A specialist active ETF provider believes it has what it takes to become “the new Betashares”.

Savana Asset Management, a relatively new player in the funds management space, launched its first exchange-traded fund (ETF) – the Savana US Small Caps Active ETF (ASX: SVNP) – in November last year, setting itself apart by focusing on US rather than Australian equities.

Speaking to InvestorDaily’s sister brand, Money Management, Savana associate director Samuel Atkinson acknowledged that active ETFs have had a tough time gaining traction, with global flows favouring passive strategies. But he said the firm’s own back testing suggests it has built a high-performing product capable of outperforming the benchmark.

Savana is now planning to roll out a couple of new ETFs in the short to medium term – including an Australian and a global small-cap strategy – with an eye to building a suite of up to 20 ETFs over the next few years.

Longer term, the firm is aiming to become a version of Betashares – but focused entirely on active management.

Atkinson credited Betashares’ rise to the global pivot towards passive investing and said Savana sees a gap in the market for a tech-driven, active alternative.

“We would like to be the next Betashares, but for active ETFs, they have a fantastic brand and have grown their FUM to $50 billion in 15 years. We have the opportunity to replicate that as an active manager,” Atkinson said.

“We’ve watched our passive competitors climb to record FUM levels simply by replicating market indices.

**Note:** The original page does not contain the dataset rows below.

Computed values

| compound | space group | system | theory | remark | result |
|---|---|---|---|---|---|
| PbSi3C3Sn | Pmm2 | - | PET-OMAD-S (machine-learned potential) | - | shear modulus (VRH average) 77.97 GPa; Young's modulus (Voigt–Reuss–Hill average) 192.8 GPa |
| Sr2Zr2O5Te | I422 | at 2 GPa | PET-MAD-S 1.6 (machine-learned potential) | - | average volume per atom 16.6 Å³ per atom |
| Al2AsBi | P3m1 | - | PBE+D3(BJ) | doubtful | elastic tensor component C44 22.62 GPa; VRH Poisson's ratio 0.284; polycrystalline longitudinal sound velocity 4.184 km/s; polycrystalline shear wave velocity 2.298 km/s; θD from the mean sound velocity 253.2 K |
| HfSnS4 | P3m1 | - | PET-OMat-S+D3(BJ) (machine-learned potential) | - | elastic tensor component C44 6.20 GPa; VRH Poisson's ratio 0.265 |
| Mo4SSeTe6 | Pm | - | LDA | - | effective mass of electrons 0.82 m₀ |
| C14 ZrOs2 | - | - | r²SCAN | - | DOS near EF (about ±0.4 eV) 0.854 states/eV per atom |
| Au2PCl | R3m | - | r²SCAN | - | DOS near EF (about ±0.2 eV) 0.274 states/eV per atom; average Fermi velocity 6.182 10⁵ m/s |
| MoWSe2Te2 | P3m1 | - | PBE | - | computed direct band gap 1.117 eV |
| HfGeO4 | Pmmn | - | SCAN | - | reciprocal of the direction-averaged inverse hole effective mass 1.452 m₀ |
| WMoCo6 | P-6m2 | -1% uniaxial strain along [11-20] | vdW-DF2 | - | total magnetic moment per atom 0.23 μ_B/atom |
| MgZn3O4 | Pmm2 | +0.75% biaxial strain in the (001) plane | SCAN | doubtful | reciprocal of the direction-averaged inverse hole effective mass 0.708 m₀ |
| HgGaSeTe | P4/mmm | - | PET-OMAD-S (machine-learned potential) | - | bulk modulus 66 GPa |
| SnPtS3Se | - | freestanding sheet, +1.5% uniaxial strain along a shortest lattice vector | PBEsol | - | computed direct band gap 1.529 eV |
| PdMg3 | Pm-3m | - | PBEsol | - | bulk modulus 67 GPa |
| Cd4HgS5 | P3m1 | - | PBEsol+D3(BJ) | - | computed electronic band gap 0.73 eV |
| Hf2ZrTi2N5 | I4/mmm | - | SCAN | - | DOS near EF (about ±0.2 eV) 0.382 states/eV per atom |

We believe that our digital-first active model has the potential to surpass their success by delivering superior performance at scale.”

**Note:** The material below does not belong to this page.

Simulation summary

monoclinic CdZn2PBr3 (No. 6) by r2SCAN+rVV10 => C46 -1.5 GPa
trigonal PbTiTeO6 (No. 163) by r²SCAN => energy separation between the two highest valence bands 1.18 eV
AcMgH5 (Cmcm) by r²SCAN => mean atoms-in-molecules (AIM) basin volume for Ac 23.0 Å3, mean atoms-in-molecules (AIM) basin volume for Mg 5.4 Å3, mean atoms-in-molecules (AIM) basin volume for H 9.4 Å3
monoclinic Tl6Se2S (No. 12) by HSE => computed E_gap 0.72 eV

The firm’s digital-first edge lies in its proprietary automated platform, which analyses over 60,000 global equities daily to identify undervalued companies and reduce human bias, Atkinson said.

“There’s countless examples in our portfolio of the algorithm making bold, fearless decisions about when to buy and sell stocks and, as much as we can, we try not to intervene with that unless there’s fraud or an error in the data,” he said.

Savana US Small Caps Active is currently outperforming its S&P 600 benchmark by 7.0 per cent.

“What we’re seeing in live trading is exactly what we observed in testing – strong downside protection when markets fall, and aggressive upside capture during rallies,” Atkinson said.

“In a volatile environment, our automated strategy stays disciplined, fully invested and focused on exploiting fear-driven mispricing.”

Passive v active

While passive ETFs have been more popular among investors due to their far lesser cost, Atkinson said Savana believes there is a “big opportunity” for an active manager to beat the market.

“We’ve had a really good decade and a half for passive returns, but that’s not assured going forward,” he said.

The plan for Savana’s growth is a strategic partner that, as Atkinson put it, can “brings funds through the door” to help the firm scale.

“The story we tell our investors is that we can be the next Betashares with better returns.”

Betashares currently offers a range of actively managed ETFs, spanning various asset classes, including fixed income, equities and income-focused strategies.